Pent-up demand explains the flood of developer applications in the two pilot phases, Schottinger said. Before the BPU created the community solar program, New Jersey law largely limited the size of a rooftop solar project to the amount of energy that could be consumed on which it was mounted, he said. With community solar projects, “that limitation went away, because we no longer sell the electricity and community solar to whoever is in the building. Instead, we’re selling the electricity to people, residents, households and the surrounding communities,” he said.

“Community solar opened up a ton of usable rooftop space for solar that didn’t qualify for solar before,” he said.

The task of signing up subscribers is a challenge, especially in overcoming a skepticism about the claims of what community solar offers, he said.

“Some consumers think the community solar product sounds too good to be true, because we offer guaranteed savings with no downsides (e.g., people can cancel any time without penalty),” Schottinger said in an email, adding that the claims are nevertheless true.

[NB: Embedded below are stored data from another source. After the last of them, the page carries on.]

Relaxed structures from a DFT study of these cases:
- C in place of one Si atom in the top plane of the Si/Ti-terminated TiSi(210) surface; axes b < c < a
- C in place of one Si atom 0.7 Å below the Si/Ti-terminated TiSi(210) surface; axes b < c < a
- C in place of one Si atom 3.4 Å below the Si/Ti-terminated TiSi(210) surface; axes b < c < a
- C in place of one Si atom 5.0 Å below the Si/Ti-terminated TiSi(210) surface; axes b < c < a

They can include metastable forms, forms that only their symmetry keeps from distorting, and reference structures, such as a clean host or a free molecule. Many lattices were held, and may come from another functional. Learned potentials proposed many of the starting structures, and made any amorphous part.

A slab (1 C, 39 Si and 40 Ti atoms), relaxed in rev-vdW-DF2 with the first 24 atoms held:
80
Lattice="10.9641 0 0 -4.5495 8.8918 0 0 0 24" pbc="T T F"
Si 2.249 3.132 5.5
Si 7.063 4.437 5.5
Si -0.026 7.578 5.5
Si 4.788 8.883 5.5
Ti 0.701 1.08 5.642
Ti 4.493 4.382 5.642
Ti -1.574 5.526 5.642
Ti 2.218 8.828 5.642
Ti 3.853 1.25 6.136
Ti 8.75 2.393 6.136
Ti 1.578 5.696 6.136
Ti 6.475 6.839 6.136
Si 6.18 2.338 6.278
Si 0.03 3.644 6.278
Si 3.905 6.785 6.278
Si -2.245 8.089 6.278
Si -0.157 1.901 7.926
Si 4.657 3.206 7.926
Si -2.432 6.347 7.926
Si 2.382 7.652 7.926
Ti 2.087 3.151 8.068
Ti 6.984 4.295 8.068
Ti -0.188 7.597 8.068
Ti 4.709 8.741 8.068
Ti 1.442 0.029 8.576
Ti 6.353 1.15 8.569
Ti -0.832 4.475 8.579
Ti 4.076 5.595 8.574
Si 3.769 1.113 8.689
Si 8.592 2.408 8.698
Si 1.495 5.558 8.697
Si 6.316 6.852 8.701
Si 8.413 0.677 10.364
Si 2.263 1.978 10.363
Si 6.136 5.123 10.372
Si -0.01 6.424 10.371
Ti -0.311 1.924 10.501
Ti 4.584 3.066 10.485
Ti -2.587 6.366 10.503
Ti 2.312 7.513 10.491
Ti 7.752 3.241 10.974
Ti 1.682 4.389 10.972
Ti 5.477 7.687 10.978
Ti -0.589 8.836 10.951
Si 6.202 1.192 11.132
Si 3.924 5.646 11.143
Si -3.16 8.771 11.141
Si -0.885 4.327 11.151
Si 3.745 3.884 12.741
Si -0.133 0.763 12.766
Si -2.41 5.22 12.776
Si 1.476 8.327 12.754
Ti 8.24 0.713 12.957
Ti 2.204 1.825 12.957
Ti 5.965 5.153 12.975
Ti -0.078 6.266 12.971
Ti 5.343 2.008 13.448
Ti -0.723 3.147 13.441
Ti 3.061 6.443 13.44
Ti -3.017 7.6 13.443
Si 7.649 3.162 13.541
Si -0.746 8.786 13.499
Si 1.545 4.345 13.553
Si 5.352 7.598 13.552
Ti 3.616 3.897 15.24
Ti -0.205 0.634 15.272
Ti -2.5 5.091 15.291
Ti 1.311 8.584 15.254
Si 3.906 8.371 15.448
Si 1.338 2.7 15.466
Si 6.121 3.803 15.467
Si -0.922 7.228 15.458
Ti 3.278 1.007 15.648
C 5.344 1.909 15.611
Ti 7.757 1.884 15.668
Ti 0.66 5.259 15.696
Ti 5.61 6.319 15.683
Si -0.953 3.151 16.099
Si 2.963 6.283 16.098
Si -3.169 7.666 16.095

A slab (1 C, 39 Si and 40 Ti atoms), relaxed in rev-vdW-DF2 with the first 24 atoms held:
80
Lattice="10.9641 0 0 -4.5495 8.8918 0 0 0 24" pbc="T T F"
Si 2.249 3.132 5.5
Si 7.063 4.437 5.5
Si -0.026 7.578 5.5
Si 4.788 8.883 5.5
Ti 0.701 1.08 5.642
Ti 4.493 4.382 5.642
Ti -1.574 5.526 5.642
Ti 2.218 8.828 5.642
Ti 3.853 1.25 6.136
Ti 8.75 2.393 6.136
Ti 1.578 5.696 6.136
Ti 6.475 6.839 6.136
Si 6.18 2.338 6.278
Si 0.03 3.644 6.278
Si 3.905 6.785 6.278
Si -2.245 8.089 6.278
Si -0.157 1.901 7.926
Si 4.657 3.206 7.926
Si -2.432 6.347 7.926
Si 2.382 7.652 7.926
Ti 2.087 3.151 8.068
Ti 6.984 4.295 8.068
Ti -0.188 7.597 8.068
Ti 4.709 8.741 8.068
Ti 1.443 0.03 8.584
Ti 6.35 1.151 8.573
Ti -0.834 4.474 8.569
Ti 4.077 5.598 8.575
Si 3.769 1.113 8.702
Si 8.59 2.406 8.699
Si 1.498 5.555 8.694
Si 6.315 6.854 8.699
Si -0.01 6.421 10.349
Si 8.408 0.678 10.368
Si 2.264 1.973 10.381
Si 6.135 5.126 10.37
Ti -0.311 1.915 10.499
Ti 4.58 3.073 10.496
Ti -2.585 6.375 10.482
Ti 2.315 7.508 10.482
Ti 7.749 3.244 10.979
Ti 1.684 4.387 10.976
Ti 5.475 7.689 10.982
Ti -0.596 8.824 10.978
Si 6.189 1.205 11.138
Si -0.88 4.318 11.126
Si 3.923 5.641 11.144
Si -3.159 8.765 11.163
Si -2.426 5.208 12.715
Si 1.495 8.339 12.73
Si -0.139 0.776 12.771
Si 3.748 3.879 12.767
Ti 8.245 0.746 12.96
Ti 2.202 1.798 12.994
Ti 5.955 5.183 12.971
Ti -0.082 6.275 12.95
Ti 5.33 1.988 13.445
Ti -0.738 3.175 13.428
Ti 3.056 6.45 13.431
Ti -2.989 7.591 13.482
Si -0.726 8.729 13.549
Si 7.629 3.18 13.557
Si 1.544 4.349 13.56
Si 5.353 7.623 13.564
C -0.701 7.186 14.92
Ti -2.362 5.325 15.205
Ti 1.228 8.317 15.221
Ti -0.231 0.687 15.285
Ti 3.62 3.942 15.276
Si 6.232 3.949 15.443
Si 3.864 8.385 15.431
Si 1.338 2.761 15.481
Ti 0.532 5.479 15.58
Ti 2.945 0.685 15.68
Ti 7.898 1.943 15.702
Ti 5.56 6.376 15.713
Si 5.242 1.824 16.082
Si -0.931 3.313 16.09
Si 2.906 6.303 16.099
Si -3.298 7.678 16.127

A slab (1 C, 39 Si and 40 Ti atoms), relaxed in rev-vdW-DF2 with the first 24 atoms held:
80
Lattice="10.9641 0 0 -4.5495 8.8918 0 0 0 24" pbc="T T F"
Si 2.249 3.132 5.5
Si 7.063 4.437 5.5
Si -0.026 7.578 5.5
Si 4.788 8.883 5.5
Ti 0.701 1.08 5.642
Ti 4.493 4.382 5.642
Ti -1.574 5.526 5.642
Ti 2.218 8.828 5.642
Ti 3.853 1.25 6.136
Ti 8.75 2.393 6.136
Ti 1.578 5.696 6.136
Ti 6.475 6.839 6.136
Si 6.18 2.338 6.278
Si 0.03 3.644 6.278
Si 3.905 6.785 6.278
Si -2.245 8.089 6.278
Si -0.157 1.901 7.926
Si 4.657 3.206 7.926
Si -2.432 6.347 7.926
Si 2.382 7.652 7.926
Ti 2.087 3.151 8.068
Ti 6.984 4.295 8.068
Ti -0.188 7.597 8.068
Ti 4.709 8.741 8.068
Ti 1.443 0.031 8.575
Ti 6.35 1.151 8.576
Ti -0.833 4.476 8.569
Ti 4.077 5.597 8.575
Si 3.77 1.113 8.698
Si 8.591 2.405 8.696
Si 1.497 5.557 8.698
Si 6.315 6.853 8.696
Si 8.407 0.675 10.369
Si 2.264 1.981 10.374
Si 6.136 5.124 10.366
Si -0.011 6.423 10.367
Ti -0.313 1.917 10.495
Ti 4.585 3.068 10.498
Ti -2.586 6.376 10.48
Ti 2.31 7.508 10.495
Ti 7.749 3.235 10.969
Ti 1.686 4.391 10.981
Ti 5.478 7.687 10.974
Ti -0.596 8.833 10.972
Si 6.193 1.195 11.147
Si -0.875 4.317 11.126
Si 3.926 5.644 11.145
Si -3.162 8.776 11.138
Si -2.429 5.188 12.698
Si -0.133 0.772 12.763
Si 3.75 3.886 12.765
Si 1.47 8.325 12.752
Ti 8.244 0.717 12.969
Ti 2.209 1.811 12.978
Ti 5.969 5.17 12.968
Ti -0.116 6.27 12.979
Ti 5.33 1.993 13.447
Ti -0.722 3.166 13.429
Ti 3.067 6.457 13.438
Ti -2.98 7.581 13.412
Si 7.641 3.155 13.544
Si -0.738 8.743 13.543
Si 1.55 4.364 13.57
Si 5.373 7.61 13.551
C -0.969 7.207 15.078
Ti -2.366 5.193 15.181
Ti 1.217 8.305 15.246
Ti -0.136 0.627 15.272
Ti 3.652 3.938 15.273
Si 6.254 3.948 15.44
Si 3.907 8.372 15.446
Si 1.36 2.769 15.47
Ti 0.51 5.482 15.595
Ti 3.021 0.788 15.659
Ti 7.923 1.926 15.694
Ti 5.688 6.403 15.694
Si -2.946 7.593 16.012
Si 5.298 1.837 16.105
Si -0.896 3.255 16.095
Si 2.939 6.29 16.092

A slab (1 C, 39 Si and 40 Ti atoms), relaxed in rev-vdW-DF2 with the first 24 atoms held:
80
Lattice="10.9641 0 0 -4.5495 8.8918 0 0 0 24" pbc="T T F"
Si 2.249 3.132 5.5
Si 7.063 4.437 5.5
Si -0.026 7.578 5.5
Si 4.788 8.883 5.5
Ti 0.701 1.08 5.642
Ti 4.493 4.382 5.642
Ti -1.574 5.526 5.642
Ti 2.218 8.828 5.642
Ti 3.853 1.25 6.136
Ti 8.75 2.393 6.136
Ti 1.578 5.696 6.136
Ti 6.475 6.839 6.136
Si 6.18 2.338 6.278
Si 0.03 3.644 6.278
Si 3.905 6.785 6.278
Si -2.245 8.089 6.278
Si -0.157 1.901 7.926
Si 4.657 3.206 7.926
Si -2.432 6.347 7.926
Si 2.382 7.652 7.926
Ti 2.087 3.151 8.068
Ti 6.984 4.295 8.068
Ti -0.188 7.597 8.068
Ti 4.709 8.741 8.068
Ti 1.445 0.034 8.571
Ti 6.35 1.148 8.563
Ti -0.839 4.471 8.599
Ti 4.076 5.6 8.568
Si 3.77 1.112 8.69
Si 8.589 2.406 8.688
Si 1.489 5.556 8.694
Si 6.325 6.861 8.694
Si 6.122 5.127 10.331
Si 8.414 0.682 10.355
Si 2.266 1.989 10.36
Si -0.024 6.42 10.365
Ti -0.318 1.954 10.498
Ti 4.588 3.065 10.487
Ti 2.31 7.509 10.484
Ti -2.597 6.317 10.647
Ti 7.729 3.259 10.932
Ti 1.668 4.397 10.97
Ti 5.489 7.694 10.958
Ti -0.589 8.838 10.96
Si 6.205 1.192 11.124
Si 3.931 5.653 11.135
Si -3.148 8.777 11.129
Si -0.958 4.369 11.194
Si -0.105 0.795 12.746
Si 1.474 8.313 12.739
Si 3.812 3.919 12.753
C -2.34 5.375 12.774
Ti 8.263 0.738 12.936
Ti 2.228 1.852 12.947
Ti 6.147 5.213 12.89
Ti -0.213 6.231 12.947
Ti 5.394 2.018 13.409
Ti -0.704 3.204 13.411
Si 7.702 3.226 13.445
Ti 3.112 6.475 13.432
Ti -2.949 7.495 13.351
Si 1.575 4.39 13.52
Si 5.409 7.624 13.518
Si -0.719 8.811 13.52
Ti -2.409 5.149 15.001
Ti -0.161 0.684 15.241
Ti 3.662 3.962 15.246
Ti 1.382 8.398 15.242
Si 6.264 3.96 15.34
Si 1.361 2.774 15.418
Si -0.903 7.218 15.43
Si 3.967 8.403 15.428
Ti 7.94 1.961 15.597
Ti 5.664 6.384 15.645
Ti 3.007 0.878 15.661
Ti 0.724 5.319 15.667
Si -3.149 7.66 16.025
Si 5.319 1.879 16.069
Si -0.891 3.272 16.051
Si 3.03 6.32 16.094

A slab (1 C, 39 Si and 40 Ti atoms), relaxed in rev-vdW-DF2 with the first 24 atoms held:
80
Lattice="10.9641 0 0 -4.5495 8.8918 0 0 0 24" pbc="T T F"
Si 2.249 3.132 5.5
Si 7.063 4.437 5.5
Si -0.026 7.578 5.5
Si 4.788 8.883 5.5
Ti 0.701 1.08 5.642
Ti 4.493 4.382 5.642
Ti -1.574 5.526 5.642
Ti 2.218 8.828 5.642
Ti 3.853 1.25 6.136
Ti 8.75 2.393 6.136
Ti 1.578 5.696 6.136
Ti 6.475 6.839 6.136
Si 6.18 2.338 6.278
Si 0.03 3.644 6.278
Si 3.905 6.785 6.278
Si -2.245 8.089 6.278
Si -0.157 1.901 7.926
Si 4.657 3.206 7.926
Si -2.432 6.347 7.926
Si 2.382 7.652 7.926
Ti 2.087 3.151 8.068
Ti 6.984 4.295 8.068
Ti -0.188 7.597 8.068
Ti 4.709 8.741 8.068
Ti 1.433 0.028 8.567
Ti 6.351 1.149 8.559
Ti -0.836 4.474 8.571
Si 3.767 1.113 8.687
Si 8.592 2.402 8.691
Si 1.484 5.556 8.663
Ti 4.049 5.598 8.739
Si 6.307 6.839 8.706
Si 8.421 0.661 10.354
Si 2.265 1.992 10.354
Si 6.082 5.135 10.387
Si 0.022 6.441 10.355
Ti -0.31 1.92 10.479
Ti 4.584 3.089 10.461
Ti -2.585 6.352 10.483
Ti 2.432 7.4 10.514
Ti 1.847 4.482 10.925
Ti -0.59 8.844 10.949
Ti 7.763 3.258 10.955
Ti 5.378 7.575 10.988
Si 6.21 1.195 11.106
Si -0.823 4.335 11.126
C 3.856 5.661 11.095
Si -3.18 8.756 11.112
Si 3.801 3.979 12.64
Si -0.102 0.786 12.732
Si -2.37 5.222 12.736
Si 1.516 8.331 12.714
Ti 8.278 0.728 12.939
Ti 2.25 1.845 12.921
Ti 6.004 5.204 12.935
Ti -0.034 6.279 12.929
Ti 3.16 6.439 13.222
Ti 5.362 2.039 13.384
Ti -0.689 3.17 13.411
Ti -2.963 7.611 13.411
Si 7.676 3.173 13.518
Si 1.602 4.363 13.483
Si 5.41 7.631 13.54
Si -0.688 8.806 13.508
Ti -0.146 0.663 15.237
Ti 3.673 3.936 15.164
Ti -2.419 5.107 15.243
Ti 1.386 8.385 15.218
Si 1.381 2.755 15.397
Si 6.246 3.943 15.401
Si -0.901 7.2 15.413
Si 3.971 8.391 15.414
Ti 3.009 0.855 15.649
Ti 0.733 5.298 15.622
Ti 7.938 1.93 15.656
Ti 5.665 6.373 15.664
Si 3.034 6.295 15.98
Si 5.305 1.86 16.058
Si -0.86 3.216 16.075
Si -3.142 7.662 16.083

But as consumer understanding of community solar improves, acceptance will spread, he said.

Communicating with Consumers

To help that happen, Solar Landscape has since 2021 partnered with the Boys and Girls Club of Newark. The nonprofit organization is one of dozens that the developer has worked with in a strategy used by developers to reach the low- and moderate-income population by working with local partners.

The collaboration allows the club to promote the energy discounts to the community while supporting the effort to reduce climate change and bringing in income, said CEO Ameer Washington. The club provides information about community solar to the families of the 1,000 to 1,100 children who each year use the organization’s after-school or summer programs, and another 10,000 people in the community who are more loosely tied to the organization, through a combination of printed leaflets, email blasts and social media, he said. Anyone that wants to sign up would then go directly to Solar Landscape , he said.

In return, Solar Landscape pays the club about $100 for each subscription, which so far has brought in about $3,000, Washington said.

“It’s not big numbers,” he said, but “every dollar helps, for sure.”

One problem, he said, is that many people in the community don’t have utility accounts.

“There’s not a lot of homeowners here that we serve,” he said. “Probably 65 to 80% of our club members are from low-income families and single-parent homes, and a lot of people in Newark rent primarily,” he said. In that case, the landlord may hold the utility account, and it would have to be the landlord’s decision to shift to clean energy, he said.

Even if the tenant has their own energy account, “in terms of some of the families that we do serve, maybe it’s not high on their priority list and they’ve got other things that they’re probably talked about more than how they’re getting their electricity,” he said.

Still, he said, the partnership offers a good opportunity to help people “start making the transition to clean energy.”